* _WHAT THIS TASK INVOLVES_
Retype, word for word, every line from the one holding "As 0.018 6.432 16.265" through the one holding "Al 6.435 2.181 20.589" in the entries below, both included, and only those lines.

===== TASK MATERIAL

Relaxed structures: Li2AgAsI6

Hydrostatic pressure was applied to Li2AgAsI6. The atoms and the lattice relaxed at each pressure.

Li2AgAsI6 (R-3), relaxed in HSE06 (VASP):
{"group": "R-3", "cell": {"a": 7.29, "c": 20.946}, "sites": [["Ag", "3a", 0, 0, 0], ["As", "3b", 0, 0, 0.5], ["I", "18f", 0.0052, 0.3241, 0.5787], ["Li", "6c", 0, 0, 0.1693]]}

Li2AgAsI6 (R-3), relaxed in r2SCAN (VASP):
{"group": "R-3", "cell": {"a": 7.302, "c": 20.781}, "sites": [["Ag", "3a", 0, 0, 0], ["As", "3b", 0, 0, 0.5], ["I", "18f", 0.0042, 0.3252, 0.5802], ["Li", "6c", 0, 0, 0.169]]}

Li2AgAsI6 (R-3), at 2 GPa, relaxed in HSE06 (VASP):
{"group": "R-3", "cell": {"a": 7.112, "c": 20.211}, "sites": [["Ag", "3a", 0, 0, 0], ["As", "3b", 0, 0, 0.5], ["I", "18f", 0.0058, 0.6606, 0.0855], ["Li", "6c", 0, 0, 0.1668]]}

Li2AgAsI6 (R-3), at 2 GPa, relaxed in PBEsol (VASP):
{"group": "R-3", "cell": {"a": 7.021, "c": 19.772}, "sites": [["Ag", "3a", 0, 0, 0], ["As", "3b", 0, 0, 0.5], ["I", "18f", 0.0017, 0.6579, 0.0833], ["Li", "6c", 0, 0, 0.1647]]}

Li2AgAsI6 (R-3), at 2 GPa, relaxed in r2SCAN (VASP):
{"group": "R-3", "cell": {"a": 7.134, "c": 20.193}, "sites": [["Ag", "3a", 0, 0, 0], ["As", "3b", 0, 0, 0.5], ["I", "18f", 0.0049, 0.3436, 0.0846], ["Li", "6c", 0, 0, 0.167]]}

Li2AgAsI6 (R-3), at 4 GPa, relaxed in HSE06 (VASP):
{"group": "R-3", "cell": {"a": 6.984, "c": 19.764}, "sites": [["Ag", "3a", 0, 0, 0], ["As", "3b", 0, 0, 0.5], ["I", "18f", 0.0003, 0.3466, 0.0841], ["Li", "6c", 0, 0, 0.1643]]}

Li2AgAsI6 (R-3), at 4 GPa, relaxed in PBEsol (VASP):
{"group": "R-3", "cell": {"a": 6.903, "c": 19.422}, "sites": [["Ag", "3a", 0, 0, 0], ["As", "3b", 0, 0, 0.5], ["I", "18f", 0.0035, 0.6546, 0.9177], ["Li", "6c", 0, 0, 0.1623]]}

Li2AgAsI6 (R-3), at 4 GPa, relaxed in r2SCAN (VASP):
{"group": "R-3", "cell": {"a": 7.009, "c": 19.798}, "sites": [["Ag", "3a", 0, 0, 0], ["As", "3b", 0, 0, 0.5], ["I", "18f", 0.0002, 0.3452, 0.9165], ["Li", "6c", 0, 0, 0.1644]]}

Li2AgAsI6 (R-3), at 6 GPa, relaxed in HSE06 (VASP):
{"group": "R-3", "cell": {"a": 6.885, "c": 19.44}, "sites": [["Ag", "3a", 0, 0, 0], ["As", "3b", 0, 0, 0.5], ["I", "18f", 0.0034, 0.3508, 0.9167], ["Li", "6c", 0, 0, 0.1628]]}

Li2AgAsI6 (R-3), at 6 GPa, relaxed in PBEsol (VASP):
{"group": "R-3", "cell": {"a": 6.81, "c": 19.151}, "sites": [["Ag", "3a", 0, 0, 0], ["As", "3b", 0, 0, 0.5], ["I", "18f", 0.0071, 0.3534, 0.9182], ["Li", "6c", 0, 0, 0.1606]]}

Li2AgAsI6 (R-3), at 6 GPa, relaxed in r2SCAN (VASP):
{"group": "R-3", "cell": {"a": 6.915, "c": 19.501}, "sites": [["Ag", "3a", 0, 0, 0], ["As", "3b", 0, 0, 0.5], ["I", "18f", 0.0035, 0.6543, 0.9171], ["Li", "6c", 0, 0, 0.1632]]}

Relaxed structures: HfNi2Si2

Biaxial strain was applied to HfNi2Si2 in the (001) plane. Positive strain is tensile. The atoms and the rest of the lattice relaxed, so that the only stress is the imposed one.

HfNi2Si2 (I4/mmm), -1% biaxial strain in the (001) plane, relaxed in PBEsol (VASP):
{"group": "I4/mmm", "cell": {"a": 3.674, "c": 9.708}, "sites": [["Hf", "2a", 0, 0, 0], ["Ni", "4d", 0, 0.5, 0.25], ["Si", "4e", 0, 0, 0.382]]}

HfNi2Si2 (I4/mmm), +1% biaxial strain in the (001) plane, relaxed in PBEsol (VASP):
{"group": "I4/mmm", "cell": {"a": 3.748, "c": 9.501}, "sites": [["Hf", "2a", 0, 0, 0], ["Ni", "4d", 0, 0.5, 0.25], ["Si", "4e", 0, 0, 0.3794]]}

HfNi2Si2 (I4/mmm), +2% biaxial strain in the (001) plane, relaxed in PBEsol (VASP):
{"group": "I4/mmm", "cell": {"a": 3.785, "c": 9.402}, "sites": [["Hf", "2a", 0, 0, 0], ["Ni", "4d", 0, 0.5, 0.25], ["Si", "4e", 0, 0, 0.3781]]}

HfNi2Si2 (I4/mmm), +2% biaxial strain in the (001) plane, other dimensions held, relaxed in PBEsol (VASP):
{"group": "I4/mmm", "cell": {"a": 3.785, "c": 9.605}, "sites": [["Hf", "2a", 0, 0, 0], ["Ni", "4d", 0, 0.5, 0.25], ["Si", "4e", 0, 0, 0.3792]]}
Relaxed structures: Ba3SeO6

One point defect at a time was put into Ba3SeO6: O vacancy; Ba vacancy (9-fold site). The perfect cell has 30 atoms. Its lattice was held, and the atoms relaxed.

Ba3SeO6 (R-3), relaxed in r2SCAN (VASP):
{"group": "R-3", "cell": {"a": 6.129, "c": 14.605}, "sites": [["Ba", "3a", 0, 0, 0], ["Ba", "6c", 0, 0, 0.2531], ["O", "18f", 0.0587, 0.5761, 0.2386], ["Se", "3b", 0, 0, 0.5]]}

A neutral O vacancy in Ba3SeO6 (R-3), 30-atom cell, relaxed in r2SCAN (VASP):
29
Lattice="-6.1288 0 0 3.0644 -5.3077 0 0 0 14.6052" pbc="T T T"
Ba -3.018 -5.293 0.015
Ba 0.03 -3.551 1.173
O -4.417 -1.382 1.229
O -2.738 -3.288 1.445
O -1.903 -0.845 1.438
Se -3.128 -1.815 2.419
O -4.36 -2.784 3.4
O -3.523 -0.34 3.391
O -1.835 -2.251 3.598
Ba -0.185 -0.089 3.746
Ba -0.179 -3.647 4.875
Ba -3.313 -1.859 6.004
O -2.213 -4.495 6.2
O 1.34 -4.975 6.381
O 0.148 -1.684 6.35
Se -0.111 -0.062 7.403
O -3.386 -3.668 8.377
O -4.572 -0.416 8.433
Ba 0.126 -3.495 8.514
Ba -2.869 -1.646 9.663
Ba -2.808 -5.154 10.956
O -1.139 -2.911 10.981
O 0.488 -4.897 11.096
O 1.411 -2.469 11.208
Se 0.155 -3.447 12.141
O -1.108 -4.42 13.084
O -0.193 -2.01 13.178
O 1.437 -3.985 13.295
Ba -2.994 -1.731 13.412

A neutral O vacancy in Ba3SeO6 (R-3), 30-atom cell, relaxed in PBEsol (VASP):
29
Lattice="-6.1042 0 0 3.0521 -5.2864 0 0 0 14.4572" pbc="T T T"
Ba -3.002 -5.274 0.017
Ba 0.038 -3.543 1.148
O -4.41 -1.405 1.192
O -2.683 -3.279 1.414
O -1.898 -0.808 1.417
Se -3.114 -1.812 2.394
O -4.338 -2.814 3.37
O -3.549 -0.342 3.372
O -1.813 -2.223 3.586
Ba -0.186 -0.093 3.722
Ba -0.176 -3.637 4.824
Ba -3.302 -1.851 5.935
O -2.225 -4.441 6.116
O 1.291 -4.984 6.339
O 0.172 -1.681 6.268
Se -0.107 -0.06 7.335
O -3.402 -3.655 8.321
Ba 0.126 -3.48 8.431
O -4.541 -0.386 8.358
Ba -2.857 -1.634 9.56
Ba -2.791 -5.127 10.84
O -1.158 -2.91 10.859
O 0.519 -4.874 10.954
O -4.707 -2.413 11.083
Se 0.158 -3.433 12.015
O -1.089 -4.443 12.958
O -0.219 -2.006 13.071
O 1.462 -3.956 13.165
Ba -2.981 -1.728 13.281

A neutral Ba vacancy (9-fold site) in Ba3SeO6 (R-3), 30-atom cell, spin-polarized, relaxed in r2SCAN (VASP):
29
Lattice="-6.1288 0 0 3.0644 -5.3077 0 0 0 14.6052" pbc="T T T"
Ba 0 0 0.213
Ba 0 -3.538 1.13
O -2.627 -3.133 1.274
O -4.464 -1.466 1.274
O -2.102 -0.708 1.274
Se -3.064 -1.769 2.33
O -4.08 -2.794 3.383
O -1.669 -2.136 3.383
O -3.445 -0.378 3.383
Ba 0 -3.538 4.726
Ba -3.064 -1.769 5.897
O 1.652 -4.748 6.353
O -1.874 -4.365 6.353
O 0.221 -1.503 6.353
Se 0 0 7.328
O -3.291 -3.855 8.399
O -1.144 -0.923 8.399
O -4.758 -0.53 8.399
Ba 0 -3.538 8.563
Ba -3.064 -1.769 9.756
Ba 0 0 11.037
O 0.236 -5.003 11.16
O -1.386 -3.011 11.16
O 1.15 -2.602 11.16
Se 0 -3.538 12.212
O -1.163 -4.477 13.256
O 1.394 -4.077 13.256
O -0.231 -2.062 13.256
Ba -3.064 -1.769 13.398

A neutral Ba vacancy (9-fold site) in Ba3SeO6 (R-3), 30-atom cell, spin-polarized, relaxed in PBEsol (VASP):
29
Lattice="-6.1042 0 0 3.0521 -5.2864 0 0 0 14.4572" pbc="T T T"
Ba 0 0 0.195
Ba 0 -3.524 1.127
O -2.609 -3.126 1.238
O -4.455 -1.464 1.238
O -2.092 -0.697 1.238
Se -3.052 -1.762 2.32
O -4.085 -2.791 3.358
O -1.645 -2.142 3.358
O -3.427 -0.354 3.358
Ba 0 -3.524 4.692
Ba -3.052 -1.762 5.818
O 1.605 -4.784 6.287
O -1.894 -4.284 6.287
O 0.289 -1.504 6.287
Se 0 0 7.259
O -3.346 -3.841 8.342
O -1.105 -0.977 8.342
O -4.706 -0.468 8.342
Ba 0 -3.524 8.473
Ba -3.052 -1.762 9.65
Ba 0 0 10.891
O 0.276 -4.989 11.033
O -1.406 -3.031 11.033
O 1.13 -2.553 11.033
Se 0 -3.524 12.086
O -1.143 -4.495 13.137
O 1.412 -4.029 13.137
O -0.269 -2.049 13.137
Ba -3.052 -1.762 13.265

Relaxed structures: In0.5625Ga0.4375As/In0.375Al0.625As0.875Sb0.125 on InAs(001)

Each layer is strained to the substrate's lattice, and an alloy is one quasirandom cell.

A superlattice of the two layers (Al15As46Ga11In22Sb2), relaxed in r2SCAN:
96
Lattice="8.6069 0 0 0 8.6069 0 0 0 34.051" pbc="T T T"
Ga 4.311 4.316 0.685
In 8.589 4.311 0.663
In 4.312 8.6 0.731
In 8.587 8.595 0.691
As 6.361 4.301 2.121
As 2.238 4.38 2.063
As 2.137 8.521 2.22
As 6.459 0.016 2.277
Ga 6.433 2.215 3.544
Ga 2.165 6.395 3.506
Ga 6.435 6.408 3.509
In 2.159 2.203 3.574
As 4.304 6.365 4.849
As 8.6 6.351 4.823
As 4.416 2.248 4.977
As 8.484 2.259 4.951
Ga 4.342 4.348 6.307
Ga 8.564 4.347 6.297
In 4.339 8.57 6.333
In 8.561 8.569 6.328
As 2.148 4.311 7.576
As 6.456 4.416 7.698
As 2.156 0.01 7.783
As 6.44 8.503 7.902
In 2.171 2.225 9.214
In 6.442 2.215 9.224
In 2.167 6.399 9.202
Ga 6.44 6.399 9.209
As 8.497 6.436 10.587
As 0.005 2.159 10.713
As 4.415 6.339 10.657
As 4.307 2.273 10.781
In 4.347 8.569 12.124
Ga 4.353 4.349 12.159
In 8.571 4.342 12.168
In 8.561 8.558 12.167
As 2.258 4.424 13.512
As 6.361 4.309 13.649
As 2.173 8.486 13.608
As 6.43 8.604 13.744
In 2.195 2.182 14.942
Ga 6.415 2.182 15.02
Ga 2.198 6.422 14.978
Ga 6.419 6.426 15.021
As 8.531 2.166 16.319
As 0.018 6.432 16.265
As 4.382 2.239 16.448
As 4.295 6.364 16.395
In 0.002 4.312 17.838
Al 4.316 4.309 17.823
In 0.002 8.59 17.806
In 4.309 8.593 17.857
As 2.271 4.291 19.269
As 6.348 4.309 19.251
As 2.144 0.011 19.384
As 6.473 8.605 19.36
Al 6.435 2.181 20.589
Al 2.188 6.424 20.609
Al 6.435 6.429 20.568
Al 2.188 2.182 20.655
As 8.585 6.346 21.824
As 8.577 2.256 21.889
As 4.343 6.455 21.931
As 4.351 2.15 21.994
Al 4.412 4.333 23.287
Al 8.498 4.333 23.268
Al 4.414 8.574 23.292
In 8.524 8.575 23.3
Sb 2.145 4.394 24.697
As 6.458 4.403 24.703
Sb 2.261 8.52 24.823
As 6.35 8.505 24.816
In 6.418 2.184 26.209
Al 6.423 6.42 26.202
In 2.179 2.197 26.377
Al 2.175 6.411 26.389
As 8.563 6.455 27.572
As 8.559 2.139 27.749
As 4.344 6.328 27.675
As 4.347 2.264 27.853
Al 4.329 4.335 29.201
In 8.577 4.34 29.178
In 4.326 8.562 29.166
In 8.577 8.557 29.209
As 2.244 4.324 30.597
As 6.356 4.322 30.646
As 2.174 8.588 30.703
As 6.425 8.593 30.752
Al 2.184 2.182 31.94
Al 6.419 2.182 31.972
Al 2.186 6.427 31.97
Al 6.419 6.428 31.983
As 0.005 2.154 33.193
As 8.601 6.45 33.188
As 4.293 2.24 33.323
As 4.309 6.37 33.321
Relaxed structures: Al2AsSb

In Al2AsSb, every Al atom was replaced by Ga or In. Each began in the structure of Al2AsSb, and the atoms and the lattice relaxed within its symmetry.

Ga2AsSb (R3m), held on the lattice of Al2AsSb, relaxed in PBEsol (Quantum ESPRESSO):
{"group": "R3m", "cell": {"a": 4.184, "c": 41.051}, "sites": [["As", "3a", 0, 0, 0.5602], ["As", "3a", 0, 0, 0.8148], ["Ga", "3a", 0, 0, 0.0003], ["Ga", "3a", 0, 0, 0.2452], ["Ga", "3a", 0, 0, 0.4999], ["Ga", "3a", 0, 0, 0.7549], ["Sb", "3a", 0, 0, 0.0647], ["Sb", "3a", 0, 0, 0.3101]]}

Relaxed structures: MnFeAl2

One point defect at a time was put into MnFeAl2: Al vacancy (site 1 of 2); Fe-on-Mn antisite. The perfect cell has 36 atoms. Its lattice was held, and the atoms relaxed.

A neutral Al vacancy (site 1 of 2) in MnFeAl2 (I-4m2), 36-atom cell, spin-polarized, relaxed in r2SCAN:
{"group": "I-4m2", "cell": {"a": 10.981, "c": 7.945}, "sites": [["Al", "2c", 0, 0.5, 0.25], ["Al", "8g", 0.1691, 0.1691, 0], ["Al", "8h", 0.1651, 0.3349, 0.75], ["Al", "8i", 0, 0.1584, 0.2488], ["Al", "8i", 0, 0.3305, 0.4967], ["Fe", "2d", 0, 0.5, 0.75], ["Fe", "8h", 0.1694, 0.3306, 0.25], ["Fe", "8i", 0, 0.1743, 0.759], ["Mn", "2a", 0, 0, 0], ["Mn", "8g", 0.1581, 0.1581, 0.5], ["Mn", "8i", 0, 0.3353, 0.0044]]}

A neutral Al vacancy (site 1 of 2) in MnFeAl2 (I-4m2), 36-atom cell, spin-polarized, relaxed in PBEsol:
{"group": "I-4m2", "cell": {"a": 10.776, "c": 7.87}, "sites": [["Al", "2a", 0, 0, 0], ["Al", "8g", 0.1652, 0.1652, 0.5], ["Al", "8h", 0.167, 0.333, 0.75], ["Al", "8i", 0, 0.1678, 0.2466], ["Al", "8i", 0, 0.3446, 0.0075], ["Fe", "2b", 0, 0, 0.5], ["Fe", "8g", 0.1696, 0.1696, 0], ["Fe", "8i", 0, 0.3255, 0.5035], ["Mn", "2d", 0, 0.5, 0.75], ["Mn", "8h", 0.1638, 0.3362, 0.25], ["Mn", "8i", 0, 0.1668, 0.7565]]}

A neutral Fe-on-Mn antisite in MnFeAl2 (I-4m2), 36-atom cell, spin-polarized, relaxed in r2SCAN:
{"group": "I-4m2", "cell": {"a": 10.981, "c": 7.945}, "sites": [["Al", "2a", 0, 0, 0], ["Al", "2d", 0, 0.5, 0.75], ["Al", "8g", 0.1644, 0.1644, 0.5], ["Al", "8h", 0.1667, 0.3333, 0.25], ["Al", "8i", 0, 0.1655, 0.7492], ["Al", "8i", 0, 0.3334, 0.9993], ["Fe", "2b", 0, 0, 0.5], ["Fe", "2c", 0, 0.5, 0.25], ["Fe", "8h", 0.1667, 0.3333, 0.75], ["Fe", "8i", 0, 0.168, 0.2477], ["Mn", "8g", 0.1671, 0.1671, 0], ["Mn", "8i", 0, 0.333, 0.5006]]}

A neutral Fe-on-Mn antisite in MnFeAl2 (I-4m2), 36-atom cell, spin-polarized, relaxed in PBEsol:
{"group": "I-4m2", "cell": {"a": 10.776, "c": 7.87}, "sites": [["Al", "2b", 0, 0, 0.5], ["Al", "2c", 0, 0.5, 0.25], ["Al", "8g", 0.1655, 0.1655, 0], ["Al", "8h", 0.1667, 0.3333, 0.75], ["Al", "8i", 0, 0.1665, 0.2498], ["Al", "8i", 0, 0.3334, 0.4998], ["Fe", "2a", 0, 0, 0], ["Fe", "2d", 0, 0.5, 0.75], ["Fe", "8h", 0.1668, 0.3332, 0.25], ["Fe", "8i", 0, 0.1667, 0.7496], ["Mn", "8g", 0.1667, 0.1667, 0.5], ["Mn", "8i", 0, 0.3334, 0]]}

Relaxed structures: CaF2

One point defect at a time was put into CaF2: F vacancy; Ca vacancy; F interstitial. The perfect cell has 24 atoms. Its lattice was held, and the atoms relaxed.

A neutral F vacancy in CaF2 (Fm-3m), 24-atom cell, spin-polarized, relaxed in PBEsol (VASP):
{"group": "F-43m", "cell": {"a": 10.853}, "sites": [["Ca", "16e", 0.1242, 0.1242, 0.6242], ["Ca", "16e", 0.1246, 0.1246, 0.1246], ["F", "4a", 0, 0, 0], ["F", "4b", 0, 0, 0.5], ["F", "4c", 0.25, 0.25, 0.25], ["F", "24f", 0, 0, 0.2502], ["F", "24g", 0.0018, 0.25, 0.75]]}

A neutral Ca vacancy in CaF2 (Fm-3m), 24-atom cell, spin-polarized, relaxed in PBEsol (VASP):
{"group": "Fm-3m", "cell": {"a": 10.853}, "sites": [["Ca", "4b", 0, 0, 0.5], ["Ca", "24d", 0, 0.25, 0.25], ["F", "32f", 0.1234, 0.1234, 0.3766], ["F", "32f", 0.133, 0.133, 0.133]]}

A neutral F interstitial in CaF2 (Fm-3m), 24-atom cell, spin-polarized, relaxed in PBEsol (VASP):
{"group": "Fm-3m", "cell": {"a": 10.853}, "sites": [["Ca", "8c", 0.25, 0.25, 0.25], ["Ca", "24e", 0, 0, 0.2522], ["F", "4b", 0, 0, 0.5], ["F", "32f", 0.1241, 0.1241, 0.1241], ["F", "32f", 0.1294, 0.1294, 0.3706]]}
Relaxed structures: GaAs0.0625Sb0.9375/In0.5625Al0.4375As on In0.5Ga0.5As(001)

Each layer is strained to the substrate's lattice, and an alloy is one quasirandom cell.

Bulk GaAs0.0625Sb0.9375, strained in its (001) plane (GaAs0.0625Sb0.9375), relaxed in r2SCAN+rVV10:
{"group": "P-4m2", "cell": {"a": 8.3, "c": 12.533}, "sites": [["As", "1a", 0, 0, 0], ["Ga", "4j", 0, 0.2388, 0.1182], ["Ga", "4j", 0, 0.2501, 0.6252], ["Ga", "4k", 0.2483, 0.5, 0.373], ["Ga", "4k", 0.2499, 0.5, 0.8746], ["Sb", "1b", 0.5, 0.5, 0], ["Sb", "1c", 0.5, 0.5, 0.5], ["Sb", "1d", 0, 0, 0.5], ["Sb", "2g", 0, 0.5, 0.4999], ["Sb", "2g", 0, 0.5, 0.9996], ["Sb", "8l", 0.2475, 0.2481, 0.2479]]}

Bulk In0.5625Al0.4375As, strained in its (001) plane (7 Al, 16 As and 9 In atoms), relaxed in r2SCAN+rVV10:
32
Lattice="8.3 0 0 0 8.3 0 0 0 11.8445" pbc="T T T"
Al 4.185 4.182 0.788
In 8.265 4.183 0.796
In 4.186 8.263 0.794
In 8.262 8.258 0.8
As 2.174 4.264 2.198
As 6.125 4.151 2.312
As 2.075 8.194 2.338
As 6.222 0 2.451
In 2.09 2.126 3.728
Al 6.209 2.123 3.733
Al 2.09 6.177 3.721
Al 6.209 6.179 3.727
As 4.15 6.123 5.094
As 8.299 6.11 5.069
As 4.26 2.173 5.207
As 8.19 2.181 5.181
Al 4.181 4.184 6.608
Al 8.268 4.182 6.604
In 4.185 8.264 6.608
In 8.26 8.263 6.605
As 2.076 4.154 7.913
As 6.223 4.266 8.027
As 2.082 0.004 8.117
As 6.212 8.197 8.232
In 2.1 2.139 9.597
In 6.205 2.135 9.597
In 2.098 6.169 9.597
Al 6.208 6.174 9.597
As 8.194 6.21 11.015
As 0.003 2.079 11.132
As 4.263 6.111 11.106
As 4.152 2.182 11.222

A superlattice of the two layers (11 Al, 26 As, 24 Ga, 13 In and 22 Sb atoms), relaxed in r2SCAN:
96
Lattice="8.3 0 0 0 8.3 0 0 0 36.5867" pbc="T T T"
Ga 8.29 4.166 0.747
Ga 4.158 4.169 0.76
Ga 0.065 8.285 0.807
Ga 4.082 8.286 0.85
As 2.064 0 2.289
Sb 2.071 4.149 2.31
Sb 6.228 4.171 2.342
Sb 6.234 8.28 2.35
Ga 2.071 1.977 3.789
Ga 2.071 6.324 3.788
Ga 6.228 2.076 3.888
Ga 6.229 6.224 3.932
Sb 0.023 2.058 5.43
Sb 4.126 2.057 5.426
Sb 0.035 6.241 5.444
Sb 4.115 6.242 5.439
Ga 0.002 0.003 7.03
Ga 4.147 0.003 7.03
Ga 0.019 4.146 7.008
Ga 4.13 4.146 7.008
Sb 2.074 0.002 8.606
Sb 6.226 0 8.601
Sb 2.073 4.148 8.608
Sb 6.227 4.151 8.6
Ga 2.071 2.074 10.178
Ga 6.229 2.06 10.197
Ga 2.072 6.226 10.18
Ga 6.229 6.241 10.199
Sb 0.016 2.049 11.779
Sb 4.134 2.058 11.761
Sb 4.135 6.243 11.767
Sb 0.015 6.252 11.785
Ga 0.002 4.147 13.316
Ga 4.149 4.147 13.307
Ga 0.092 0.004 13.43
Ga 4.057 0.005 13.385
As 2.1 0.003 14.895
Sb 6.201 0.012 14.898
Sb 2.081 4.147 14.883
Sb 6.22 4.139 14.882
Ga 2.103 1.984 16.387
Ga 6.197 6.223 16.441
Ga 2.101 6.317 16.375
Ga 6.199 2.078 16.486
Sb 0.008 6.266 17.927
Sb 0.026 2.031 17.966
Sb 4.14 6.169 18.025
Sb 4.123 2.129 18.064
In 0.006 4.166 19.7
Al 4.144 4.167 19.734
In 4.173 8.281 19.802
In 8.272 8.279 19.81
As 6.138 4.148 21.215
As 2.165 4.244 21.181
As 6.221 0.003 21.438
As 2.074 8.206 21.357
In 2.087 2.128 22.743
Al 6.211 2.137 22.697
Al 2.088 6.169 22.701
Al 6.212 6.164 22.683
As 8.293 6.101 24.044
As 4.156 6.112 24.064
As 4.274 2.178 24.191
As 8.177 2.185 24.17
Al 4.184 4.184 25.593
Al 8.265 4.183 25.591
In 4.189 8.258 25.587
In 8.256 8.257 25.589
As 2.077 4.156 26.895
As 6.223 4.268 27.012
As 2.083 0.005 27.106
As 6.211 8.196 27.226
In 2.1 2.148 28.592
In 6.207 2.142 28.587
In 2.099 6.163 28.592
Al 6.209 6.167 28.586
As 8.189 6.187 30.009
As 0 2.099 30.133
As 4.27 6.092 30.099
As 4.159 2.199 30.221
In 4.191 8.259 31.601
In 8.256 8.253 31.609
Al 4.197 4.186 31.665
In 8.25 4.186 31.682
As 2.178 4.277 33.068
As 2.076 8.18 33.121
As 6.119 4.155 33.243
As 6.221 8.299 33.26
In 2.094 2.092 34.523
Al 6.205 2.067 34.61
Al 2.094 6.215 34.568
Al 6.206 6.237 34.614
As 0.019 6.229 35.944
As 8.233 2.07 36.015
As 4.13 6.251 35.986
As 4.218 2.054 36.058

==========

* _RESPONSE TO THIS TASK_
As 0.018 6.432 16.265
As 4.382 2.239 16.448
As 4.295 6.364 16.395
In 0.002 4.312 17.838
Al 4.316 4.309 17.823
In 0.002 8.59 17.806
In 4.309 8.593 17.857
As 2.271 4.291 19.269
As 6.348 4.309 19.251
As 2.144 0.011 19.384
As 6.473 8.605 19.36
Al 6.435 2.181 20.589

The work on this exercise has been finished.